## [The problem]
According to the reference desk thread on DNS service and web hosting, which two services did CloudFare provide?

Wikipedia:Reference desk/Archives/Computing/2017 September 7
Computing desk | ||
---|---|---|
< September 6 | << Aug | September | Oct >> | September 8 > |
Welcome to the Wikipedia Computing Reference Desk Archives |
---|
The page you are currently viewing is an archive page. While you can leave answers for any questions shown below, please ask new questions on one of the current reference desk pages. |
September 7
[edit]Stupid censorship question
[edit]For the past few weeks I've been following the troubles of Daily Stormer, which has been repeatedly denied basic DNS service. What I don't understand is that each time it actually has a DNS address, you can just "nslookup a dailystormer.whatever" and get some location like 198.251.90.113, which is a typical IP address that has a typical whois with some random company official who can and presumably is being hit with the typical tide of complaints, DDOS attacks, death threats etc. until the last quixotic believer in freedom of expression is purged from the internet. So the part I don't get is why do I keep reading about the attacks on the DNS servers and cave-ins by their maintainers and not attacks on the actual IP addresses of the magazine? Wnt (talk) 02:26, 7 September 2017 (UTC)
Respondent appears to have admitted their comment had zero to do with the topic Nil Einne (talk) 14:57, 9 September 2017 (UTC)
|
---|
|
- Are you sure only their DNS servers were DDoSed? For example, DreamHost was one of the targets [9] and while some of the sources confirm their DNS servers appeared to be affected it's not clear to me their web servers weren't. In any case, many of their recent hosts seem to have been like DreamHost and provided both DNS and web hosting. CloudFare also provided both DNS and CDN [10]. So ultimately whether you target their DNS hosting or web hosting or both you have the same company targeted. Their current host is definitely new [11] [12] [13]. I'm not sure if their current host provided DNS hosting but it's not like finding DNS hosting has been the issue anyway. The problem is they keep losing their domains, for reasons nothing to do with DNS hosting. Nil Einne (talk) 07:59, 7 September 2017 (UTC)

## [Given data]

0.9657, 0.7947, 0.5275], ["O", 0.9221, 0.7565, 0.8138], ["Lu", 0.0425, 0.822, 0.6335], ["O", 0.4786, 0.7335, 0.8264], ["Lu", 0.9819, 0.9931, 0.942], ["O", 0.9451, 0.1897, 0.7158], ["O", 0.8739, 0.3688, 0.4781], ["Lu", 0.5825, 0.2125, 0.678], ["Lu", 0.297, 0.5061, 0.7652], ["O", 0.8818, 0.2917, 0.61], ["O", 0.8337, 0.6962, 0.5577], ["Lu", 0.7784, 0.2877, 0.8329], ["Lu", 0.7675, 0.8464, 0.7942], ["Lu", 0.8312, 0.3272, 0.7349], ["O", 0.4747, 0.084, 0.6454], ["Lu", 0.5363, 0.7132, 0.7604], ["O", 0.2518, 0.3241, 0.7679], ["O", 0.612, 0.6329, 0.7061], ["Lu", 0.513, 0.3641, 0.5803], ["O", 0.3605, 0.1968, 0.8986], ["Lu", 0.0376, 0.0565, 0.5702], ["O", 0.1428, 0.6318, 0.747], ["Lu", 0.19, 0.2152, 0.9166], ["O", 0.6941, 0.671, 0.7976], ["Lu", 0.2853, 0.738, 0.8201], ["O", 0.1214, 0.6521, 0.6597], ["Lu", 0.5846, 0.3608, 0.7709], ["Lu", 0.7065, 0.0178, 0.8886], ["Lu", 0.6721, 0.5946, 0.5556], ["O", 0.1405, 0.6122, 0.9746], ["O", 0.1624, 0.7369, 0.5023], ["O", 0.3407, 0.4866, 0.9555], ["O", 0.6771, 0.3611, 0.7005], ["O", 0.2655, 0.1252, 0.7048], ["O", 0.135, 0.4711, 0.5881], ["O", 0.3962, 0.6602, 0.6561], ["Lu", 0.5992, 0.0726, 0.7932], ["O", 0.3475, 0.8812, 0.4929], ["O", 0.3505, 0.0348, 0.7884], ["O", 0.7594, 0.4295, 0.7855], ["Lu", 0.2114, 0.9806, 0.7499], ["O", 0.6511, 0.8457, 0.8936], ["O", 0.4884, 0.2301, 0.8063], ["O", 0.9909, 0.4296, 0.7708], ["O", 0.8779, 0.126, 0.5498], ["O", 0.8717, 0.8453, 0.6583], ["O", 0.61, 0.8882, 0.7569], ["Lu", 0.486, 0.7825, 0.8897], ["Lu", 0.0114, 0.2569, 0.6558], ["O", 0.1171, 0.3541, 0.6978], ["Lu", 0.3477, 0.0555, 0.8544], ["O", 0.0643, 0.7146, 0.5774], ["O", 0.0619, 0.9572, 0.5119], ["O", 0.1357, 0.2067, 0.528], ["O", 0.7972, 0.9318, 0.9566], ["O", 0.8733, 0.6909, 0.9223], ["Lu", 0.0244, 0.4011, 0.8458], ["O", 0.9379, 0.5568, 0.8553], ["O", 0.8299, 0.6, 0.6388], ["O", 0.8033, 0.8737, 0.4983], ["O", 0.5907, 0.4952, 0.6208], ["O", 0.8871, 0.0865, 0.8963], ["O", 0.8657, 0.3775, 0.9783], ["Lu", 0.7592, 0.8395, 0.5983], ["O", 0.3021, 0.5, 0.6949], ["O", 0.0398, 0.9168, 0.8827], ["O", 0.544, 0.4735, 0.5281], ["O", 0.9334, 0.9029, 0.5794], ["O", 0.1628, 0.8468, 0.7923], ["O", 0.6417, 0.2574, 0.6129], ["Lu", 0.7873, 0.1326, 0.6127], ["O", 0.7044, 0.5572, 0.969], ["O", 0.798, 0.4625, 0.5689], ["O", 0.5542, 0.3425, 0.9414], ["O", 0.1829, 0.2122, 0.6272], ["Lu", 0.2014, 0.861, 0.9188], ["O", 0.1249, 0.8678, 0.7014], ["O", 0.339, 0.8642, 0.9721], ["O", 0.6755, 0.1422, 0.9707], ["O", 0.1755, 0.7046, 0.8842], ["Lu", 0.8318, 0.2352, 0.9309], ["O", 0.4878, 0.515, 0.7737], ["Lu", 0.2604, 0.7282, 0.7013], ["O", 0.4079, 0.2171, 0.5661], ["O", 0.2581, 0.5571, 0.8275], ["O", 0.7234, 0.0823, 0.6758], ["Lu", 0.2426, 0.3031, 0.5725], ["O", 0.166, 0.1132, 0.8651], ["O", 0.5317, 0.721, 0.955], ["Lu", 0.2529, 0.8384, 0.5536], ["Lu", 0.5675, 0.5662, 0.838], ["Lu", 0.7377, 0.0421, 0.5151], ["Lu", 0.5259, 0.5289, 0.9427], ["O", 0.0902, 0.0808, 0.7766], ["Lu", 0.0243, 0.7807, 0.7554], ["Lu", 0.2824, 0.3171, 0.6777], ["O", 0.3368, 0.8807, 0.874], ["Lu", 0.2571, 0.5635, 0.6264], ["Lu", 0.4803, 0.7834, 0.6197], ["O", 0.0089, 0.538, 0.5172], ["O", 0.5306, 0.1088, 0.7314], ["Lu", 0.8558, 0.5806, 0.793], ["Lu", 0.4954, 0.5156, 0.6794], ["O", 0.6326, 0.8365, 0.6545], ["O", 0.6511, 0.6433, 0.4886], ["O", 0.6078, 0.3892, 0.8427], ["O", 0.0459, 0.8241, 0.9549], ["O", 0.6634, 0.5951, 0.8935], ["Lu", 0.0372, 0.5243, 0.7082], ["O", 0.8741, 0.3617, 0.8862], ["O", 0.0121, 0.204, 0.9532], ["Lu", 0.7612, 0.4235, 0.6377], ["O", 0.165, 0.9412, 0.6037], ["O", 0.9567, 0.0822, 0.6371], ["O", 0.3761, 0.8885, 0.6835], ["O", 0.878, 0.8964, 0.7462], ["Lu", 0.8827, 0.0165, 0.6966], ["O", 0.71, 0.2324, 0.5116], ["O", 0.4358, 0.5903, 0.8887], ["O", 0.6887, 0.0074, 0.5796], ["O", 0.7534, 0.0014, 0.8252], ["Lu", 0.0124, 0.0646, 0.8382], ["Lu", 0.5249, 0.2528, 0.8778], ["Lu", 0.55, 0.9566, 0.6951], ["O", 0.9018, 0.6454, 0.7312], ["Lu", 0.72, 0.755, 0.9442], ["O", 0.5554, 0.0236, 0.5112], ["O", 0.6995, 0.2035, 0.8843], ["O", 0.1742, 0.029, 0.9531], ["Lu", 0.819, 0.5252, 0.9117], ["O", 0.713, 0.2131, 0.7759], ["O", 0.3931, 0.925, 0.5888], ["O", 0.9631, 0.2424, 0.8188]]}, "structure_after_r2scan": {"lattice_angstrom": [[11.814, 0.0, 0.0], [0.0, 11.814, 0.0], [0.0, 0.0, 31.697]], "sites_fractional": [["Ga", 0.0224, 0.9851, 0.4623], ["Ga", 0.1685, 0.2953, 0.4809], ["Ga", 0.9567, 0.4882, 0.4643], ["Ga", 0.2555, 0.7801, 0.4599], ["Ga", 0.4494, 0.9741, 0.4718], ["Ga", 0.753, 0.2784, 0.4591], ["Ga", 0.5409, 0.5112, 0.4724], ["Ga", 0.7176, 0.759, 0.4636], ["As", 0.0993, 0.3861, 0.4175], ["Sb", 0.3481, 0.143, 0.4315], ["As", 0.1315, 0.8782, 0.4108], ["Sb", 0.3782, 0.617, 0.4265], ["As", 0.6195, 0.381, 0.4165], ["Sb", 0.8742, 0.1151, 0.4213], ["As", 0.5955, 0.878, 0.4193], ["Sb", 0.8637, 0.6411, 0.4182], ["Ga", 0.0044, 0.2433, 0.3725], ["Ga", 0.2514, 0.0163, 0.3729], ["Ga", 0.0081, 0.7471, 0.3708], ["Ga", 0.2413, 0.4999, 0.3754], ["Ga", 0.4968, 0.242, 0.3765], ["Ga", 0.7316, 0.9915, 0.3741], ["Ga", 0.5013, 0.7404, 0.3732], ["Ga", 0.7408, 0.5036, 0.3719], ["As", 0.125, 0.125, 0.3261], ["Sb", 0.375, 0.375, 0.3261], ["As", 0.125, 0.625, 0.3261], ["Sb", 0.375, 0.875, 0.3261], ["As", 0.625, 0.125, 0.3261], ["Sb", 0.875, 0.375, 0.3261], ["As", 0.625, 0.625, 0.3261], ["Sb", 0.875, 0.875, 0.3261], ["Ga", 0.0087, 0.0, 0.2795], ["Ga", 0.2413, 0.25, 0.2795], ["Ga", 0.0087, 0.5, 0.2795], ["Ga", 0.2413, 0.75, 0.2795], ["Ga", 0.5087, 0.0, 0.2795], ["Ga", 0.7413, 0.25, 0.2795], ["Ga", 0.5087, 0.5, 0.2795], ["Ga", 0.7413, 0.75, 0.2795], ["As", 0.125, 0.375, 0.2329], ["Sb", 0.375, 0.125, 0.2329], ["As", 0.125, 0.875, 0.2329], ["Sb", 0.375, 0.625, 0.2329], ["As", 0.625, 0.375, 0.2329], ["Sb", 0.875, 0.125, 0.2329], ["As", 0.625, 0.875, 0.2329], ["Sb", 0.875, 0.625, 0.2329], ["Ga", 0.0087, 0.25, 0.1864], ["Ga", 0.2413, 0.0, 0.1864], ["Ga", 0.0087, 0.75, 0.1864], ["Ga", 0.2413, 0.5, 0.1864], ["Ga", 0.5087, 0.25, 0.1864], ["Ga", 0.7413, 0.0, 0.1864], ["Ga", 0.5087, 0.75, 0.1864], ["Ga", 0.7413, 0.5, 0.1864], ["As", 0.125, 0.125, 0.1398], ["Sb", 0.375, 0.375, 0.1398], ["As", 0.125, 0.625, 0.1398], ["Sb", 0.375, 0.875, 0.1398], ["As", 0.625, 0.125, 0.1398], ["Sb", 0.875, 0.375, 0.1398], ["As", 0.625, 0.625, 0.1398], ["Sb", 0.875, 0.875, 0.1398], ["Ga", 0.0153, 0.9965, 0.0939], ["Ga", 0.2439, 0.25, 0.0879], ["Ga", 0.0124, 0.5, 0.0933], ["Ga", 0.2479, 0.7446, 0.0956], ["Ga", 0.5013, 0.0102, 0.0909], ["Ga", 0.7482, 0.239, 0.0946], ["Ga", 0.5163, 0.4956, 0.0938], ["Ga", 0.7394, 0.7518, 0.0911], ["As", 0.1262, 0.3845, 0.0412], ["Sb", 0.3861, 0.1366, 0.0343], ["As", 0.1388, 0.8733, 0.0515], ["Sb", 0.387, 0.626, 0.0483], ["As", 0.6342, 0.364, 0.0498], ["Sb", 0.8832, 0.1202, 0.0454], ["As", 0.6136, 0.8812, 0.0443], ["Sb", 0.8869, 0.6291, 0.0458], ["Ga", 0.9804, 0.2818, 0.9983], ["Ga", 0.2581, 0.9779, 0.9983], ["Ga", 0.0519, 0.729, 0.0044], ["Ga", 0.2481, 0.523, 0.9981], ["Ga", 0.5608, 0.2464, 0.9898], ["Ga", 0.7304, 0.0078, 0.9997], ["Ga", 0.4657, 0.7846, 0.9978], ["Ga", 0.7708, 0.471, 0.0086], ["Lu", 0.949, 0.5521, 0.5858], ["Lu", 0.0709, 0.222, 0.7567], ["Lu", 0.279, 0.0024, 0.648], ["Lu", 0.2544, 0.5152, 0.8925], ["O", 0.3436, 0.6814, 0.7567], ["Lu", 0.7714, 0.6879, 0.6915], ["O", 0.6065, 0.7061, 0.576], ["Lu", 0.9865, 0.7074, 0.873], ["Lu", 0.1806, 0.5582, 0.5321], ["Lu", 0.8793, 0.2789, 0.5413], ["Lu", 0.359, 0.1649, 0.7584], ["O", 0.5243, 0.9794, 0.8631], ["O", 0.3035, 0.6561, 0.5754], ["O", 0.1475, 0.3609, 0.8877], ["O", 0.4358, 0.2907, 0.7111], ["O", 0.8938, 0.3826, 0.6821], ["O", 0.3379, 0.3718, 0.6169], ["O", 0.2502, 0.3954, 0.5133], ["Lu", 0.4933, 0.0518, 0.5792], ["Lu", 0.9638, 0.7705, 0.5267], ["O", 0.9048, 0.727, 0.8136], ["Lu", 0.0308, 0.7917, 0.636], ["O", 0.4711, 0.726, 0.8239], ["Lu", 0.9831, 0.9807, 0.9375], ["O", 0.9226, 0.1637, 0.7167], ["O", 0.8699, 0.3676, 0.48], ["Lu", 0.5667, 0.1857, 0.68], ["Lu", 0.2878, 0.481, 0.7644], ["O", 0.8581, 0.2632, 0.612], ["O", 0.8317, 0.6738, 0.5563], ["Lu", 0.7858, 0.213, 0.8298], ["Lu", 0.7497, 0.8161, 0.799], ["Lu", 0.8121, 0.303, 0.7349], ["O", 0.451, 0.0602, 0.6484], ["Lu", 0.5253, 0.6873, 0.7578], ["O", 0.2371, 0.2998, 0.7704], ["O", 0.6112, 0.6119, 0.7044], ["Lu", 0.4966, 0.3382, 0.579], ["O", 0.356, 0.1675, 0.9008], ["Lu", 0.0199, 0.0244, 0.5775], ["O", 0.1335, 0.5997, 0.7482], ["Lu", 0.1836, 0.1942, 0.9146], ["O", 0.6784, 0.6412, 0.7967], ["Lu", 0.2797, 0.7206, 0.8219], ["O", 0.1094, 0.6206, 0.6597], ["Lu", 0.5679, 0.3315, 0.7788], ["Lu", 0.7062, 0.9879, 0.886], ["Lu", 0.6812, 0.5656, 0.5497], ["O", 0.1651, 0.6455, 0.9776], ["O", 0.1627, 0.7251, 0.5017], ["O", 0.334, 0.4738, 0.9541], ["O", 0.6621, 0.3408, 0.698], ["O", 0.2438, 0.1068, 0.7067], ["O", 0.1235, 0.454, 0.587], ["O", 0.3893, 0.6374, 0.659], ["Lu", 0.5812, 0.0367, 0.7914], ["O", 0.3402, 0.876, 0.4947], ["O", 0.3321, 0.0041, 0.7896], ["O", 0.7455, 0.3855, 0.7931], ["Lu", 0.2034, 0.9447, 0.7474], ["O", 0.6822, 0.8076, 0.881], ["O", 0.4757, 0.1821, 0.8121], ["O", 0.9758, 0.3943, 0.7706], ["O", 0.8678, 0.097, 0.5534], ["O", 0.8561, 0.8236, 0.6577], ["O", 0.5956, 0.8627, 0.7564], ["Lu", 0.4925, 0.7975, 0.8837], ["Lu", 0.9908, 0.2268, 0.6568], ["O", 0.1049, 0.3216, 0.6967], ["Lu", 0.3388, 0.0266, 0.8556], ["O", 0.0686, 0.6959, 0.5769], ["O", 0.0586, 0.9435, 0.515], ["O", 0.0803, 0.2325, 0.5249], ["O", 0.7821, 0.9245, 0.9526], ["O", 0.8742, 0.6594, 0.921], ["Lu", 0.0109, 0.3677, 0.8435], ["O", 0.9318, 0.527, 0.8539], ["O", 0.8286, 0.5836, 0.6398], ["O", 0.803, 0.8587, 0.4964], ["O", 0.5782, 0.4544, 0.6227], ["O", 0.8796, 0.0732, 0.8906], ["O", 0.8574, 0.3711, 0.9723], ["Lu", 0.748, 0.8102, 0.5988], ["O", 0.2899, 0.471, 0.6939], ["O", 0.0304, 0.8879, 0.8821], ["O", 0.5433, 0.4492, 0.5259], ["O", 0.9261, 0.8724, 0.5808], ["O", 0.1464, 0.8186, 0.7933], ["O", 0.6036, 0.2046, 0.6088], ["Lu", 0.7652, 0.1056, 0.6137], ["O", 0.6978, 0.5559, 0.9687], ["O", 0.8092, 0.4389, 0.5689], ["O", 0.5499, 0.3358, 0.9423], ["O", 0.1573, 0.1783, 0.6229], ["Lu", 0.1977, 0.8126, 0.9274], ["O", 0.1014, 0.8323, 0.7023], ["O", 0.3414, 0.8575, 0.9736], ["O", 0.6733, 0.14, 0.9732], ["O", 0.1641, 0.6723, 0.884], ["Lu", 0.8185, 0.2138, 0.9295], ["O", 0.4807, 0.4913, 0.7646], ["Lu", 0.2493, 0.7015, 0.702], ["O", 0.3842, 0.1929, 0.5642], ["O", 0.2797, 0.5367, 0.8273], ["O", 0.7038, 0.0536, 0.677], ["Lu", 0.2216, 0.283, 0.5717], ["O", 0.1598, 0.0926, 0.863], ["O", 0.5405, 0.7318, 0.9502], ["Lu", 0.2428, 0.8213, 0.5564], ["Lu", 0.5424, 0.5547, 0.8393], ["Lu", 0.7292, 0.0224, 0.5163], ["Lu", 0.5229, 0.526, 0.9417], ["O", 0.0719, 0.0423, 0.7713], ["Lu", 0.0107, 0.7465, 0.7562], ["Lu", 0.2712, 0.2899, 0.677], ["O", 0.3162, 0.8534, 0.8763], ["Lu", 0.2519, 0.5375, 0.6276], ["Lu", 0.4697, 0.7439, 0.6133], ["O", 0.0058, 0.5456, 0.5147], ["O", 0.5098, 0.0784, 0.7317], ["Lu", 0.837, 0.5454, 0.7946], ["Lu", 0.4962, 0.4844, 0.6848], ["O", 0.6077, 0.8152, 0.6512], ["O", 0.6501, 0.6257, 0.485], ["O", 0.5412, 0.3783, 0.8426], ["O", 0.0289, 0.8185, 0.959], ["O", 0.6546, 0.5507, 0.8907], ["Lu", 0.0284, 0.4916, 0.7089], ["O", 0.8563, 0.3284, 0.8808], ["O", 0.0035, 0.1895, 0.9508], ["Lu", 0.757, 0.4105, 0.6377], ["O", 0.1527, 0.9128, 0.6078], ["O", 0.936, 0.052, 0.6402], ["O", 0.3392, 0.8751, 0.6924], ["O", 0.8469, 0.8436, 0.7427], ["Lu", 0.8613, 0.9854, 0.6987], ["O", 0.7238, 0.2115, 0.5097], ["O", 0.4278, 0.5975, 0.8913], ["O", 0.6784, 0.9751, 0.5791], ["O", 0.7508, 0.9933, 0.8212], ["Lu", 0.0164, 0.026, 0.8348], ["Lu", 0.5115, 0.2421, 0.8818], ["Lu", 0.5248, 0.9269, 0.6941], ["O", 0.8929, 0.6062, 0.7333], ["Lu", 0.728, 0.7407, 0.9409], ["O", 0.5459, 0.017, 0.513], ["O", 0.6778, 0.1725, 0.883], ["O", 0.1709, 0.0089, 0.9503], ["Lu", 0.8128, 0.4948, 0.9099], ["O", 0.6914, 0.1825, 0.7727], ["O", 0.384, 0.8997, 0.5915], ["O", 0.9636, 0.2023, 0.817]]}, "definitions": "The barrier for holes is the channel's valence edge less the insulator's, and that for electrons is the insulator's conduction edge less the channel's. By our own rule, the glass's valence edge passes over one filled level for every 20 anions, which in oxides usually puts it 0.2 to 0.7 eV under the highest, and with nitrogen can put it further. Its conduction edge passes over up to as many empty levels that are spread over fewer than ten atoms.", "run_times": ["r²SCAN and HSE06 on the channel's crystal in our DFT code (8 atoms): 91 s on 16 vCPUs (AMD EPYC).", "melt, quench and vibrations of the glass with PET-MAD, 6 runs (100 atoms): 776 to 1,995 s each on 4 vCPUs (AMD EPYC, Intel Xeon).", "r²SCAN relaxation of the glass in our DFT code, 6 runs (100 atoms): 135 to 831 s each on 16 vCPUs (AMD EPYC).", "levels of the glass in our DFT code, once with HSE06 and twice with dielectric-dependent 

"dipole_e_Å": 0.27, "other_bonds_since_the_reactants": "Cu52–N66 formed"}, {"state": "the path's end", "is": "a minimum", "energy_eV": -0.89, "lengths_Å": {"C67–H71": 2.92, "H71–Cu49": 1.77, "C67–Cu49": 2.16}, "bonded_neighbours_Å": {"Cu49": "H71 1.77, C67 2.16, 9 Cu at 2.50 to 2.70", "C67": "N68 1.35, N66 1.36, Cu53 1.99, Cu49 2.16", "H71": "Cu61 1.68, Cu64 1.73, Cu49 1.77"}, "bader_charges_e": {"Cu49": 0.22, "C67": 0.69, "H71": -0.31, "sum over the atoms from the gas": -0.74}, "work_function_eV": 4.55, "dipole_e_Å": 0.19, "other_bonds_since_the_reactants": "Cu52–N66, Cu53–C67, Cu61–H71 and Cu64–H71 formed"}]}, {"sort": "scission of its N–N bond", "equation": "triazole → C₂H₃N₃*, with its ring open", "reacting_bonds": {"where_the_path's_search_began": "with the molecule's N brought to a Cu atom bonded to nine Cu, and its N to a Cu atom bonded to nine Cu", "bonds_to_break": ["N68–N69"], "pairs_that_the_search_drew_together": ["N68–Cu60", "N69–Cu59"]}, "outcome": "One saddle was found on the path. The product has a lower form, which a learned potential found and DFT relaxed, and the way to it wasn't calculated. The reaction energy is that form's.", "values": [{"quantity": "barrier, from the bound molecule to the highest saddle", "eV": {"r²SCAN+rVV10": 1.79, "optB88-vdW": 1.81, "rev-vdW-DF2": 1.84, "RPBE": 2.15}, "agreement": "The slab's 3 methods with dispersion span 0.05 eV, or 3% of r²SCAN+rVV10's value."}, {"quantity": "energy of the highest saddle, from the reactants apart", "eV": {"r²SCAN+rVV10": 0.84, "optB88-vdW": 1.01, "rev-vdW-DF2": 1.08, "RPBE": 2.1}, "agreement": "The slab's 3 methods with dispersion agree on the sign, and span 0.24 eV, or 29% of r²SCAN+rVV10's value. RPBE, without dispersion, has the same sign as r²SCAN+rVV10."}, {"quantity": "reaction energy with all the products on the surface, from the reactants apart", "eV": {"r²SCAN+rVV10": -1.31, "optB88-vdW": -0.91, "rev-vdW-DF2": -0.82, "RPBE": 0.32}, "agreement": "The slab's 3 methods with dispersion agree on the sign, and span 0.49 eV, or 37% of r²SCAN+rVV10's value. RPBE, without dispersion, has the opposite sign to r²SCAN+rVV10."}], "states": [{"state": "the saddle", "is": "a saddle", "energy_eV": 0.84, "lengths_Å": {"N68–N69": 1.88, "N68–Cu60": 2.19, "N69–Cu59": 1.93}, "imaginary_wavenumber_per_cm": 810, "bonded_neighbours_Å": {"Cu59": "N69 1.93, 9 Cu at 2.47 to 2.65", "Cu60": "N68 2.19, 9 Cu at 2.48 to 2.65", "N68": "H72 1.02, C67 1.33, Cu60 2.19", "N69": "C65 1.32, Cu59 1.93, Cu64 2.30"}, "bader_charges_e": {"Cu59": 0.2, "Cu60": 0.2, "N68": -1.07, "N69": -0.99, "sum over the atoms from the gas": -0.38}, "moments_muB": {"cell": 0.35, "Cu59": 0.01, "Cu60": 0.01, "N68": 0.11, "N69": 0.17}, "work_function_eV": 4.29, "dipole_e_Å": 0.32, "other_bonds_since_the_reactants": "Cu64–N69 formed"}, {"state": "the settled product", "bonded_neighbours_Å": {"Cu59": "N69 1.93, 9 Cu at 2.46 to 2.65", "Cu60": "N69 1.90, 9 Cu at 2.43 to 2.69", "N68": "H72 1.02, C67 1.34, Cu61 1.99", "N69": "C65 1.32, Cu60 1.90, Cu59 1.93, Cu64 1.97"}, "bader_charges_e": {"Cu59": 0.22, "Cu60": 0.23, "N68": -1.24, "N69": -1.34}, "work_function_eV": 4.61, "dipole_e_Å": 0.16}]}], "rates": {"about": "Rates are by transition-state theory, from each named method's energies on r²SCAN+rVV10's structures, with a value for each temperature. The spread is the range of the methods' logarithms. rev-vdW-DF2 and optB88-vdW are close kin, so their agreement shows little. Gases are ideal, with their translation, rigid rotation, symmetry number and spin. Calculated vibrations are r²SCAN+rVV10's harmonic ones, of the whole molecule and of the surface's light atoms that it engages. A small imaginary one counts as real, and any under 50 cm⁻¹ is raised to that. Estimated vibrations come from a rule of ours, which turns a gas's rigid motions into soft vibrations and is fitted to calculated ones, so their prefactors are only typical ones. On 919 calculated states, most of them outside that fit, it misses the free energy's thermal part by 12% on average (about 13-fold in a rate at 280 °C), and by far more with bulky ligands, so it's shifted to match a like calculated state where there is one. Every site is taken to cover 0.2 nm², to match the calculated one, to ignore its neighbours and to trap each molecule that strikes it while it's empty. Desorption follows from that by detailed balance. “At once” marks a constant over kT/h, about 10¹³ s⁻¹, where this theory fails and no spread is given. A reaction's rate is how fast an unreacted site is converted for good, if that were its only reaction. A product can fall back until its by-product leaves, or until a further step uses it up, which is assumed to take a second. Only the time that a site spends unreacted is counted, so a rate can exceed that step's. An H atom that splits off an arriving molecule on a metal is assumed not to return. The rate includes the wait for a molecule, so it can't exceed the collisions, and methods that all reach that limit may still differ on the barrier. Tunnelling, other conformers and a weakly bound molecule's free gliding are left out, so the spread isn't the whole error. These are single steps on an ideal face, and not rates of growth.", "celsius": [150, 250, 350, 450], "gas_pressure_Pa": 10, "log10_collisions_with_a_site_per_second": [4.5, 4.4, 4.4, 4.4], "the_whole_molecule": {"vibrations": "calculated", "entropy_of_adsorption_J_per_mol_K_at_250_C_and_1_bar": -158, "desorption": {"log10_prefactor_per_second_at_250_C": 16.5, "arrhenius_activation_energy_eV_at_250_C": {"r²SCAN+rVV10": 0.85, "rev-vdW-DF2": 0.65, "optB88-vdW": 0.7}, "log10_rate_constant_per_second": {"r²SCAN+rVV10": [6.3, 8.3, 9.6, 10.5], "rev-vdW-DF2": [8.7, 10.2, 11.2, 11.9], "optB88-vdW": [8.1, 9.7, 10.8, 11.6], "spread": [2.4, 1.9, 1.6, 1.4]}}, "log10_share_of_sites_taken_if_it_did_not_react": {"r²SCAN+rVV10": [-1.8, -3.8, -5.2, -6.1], "rev-vdW-DF2":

## [Worked solution]
DNS and CDN.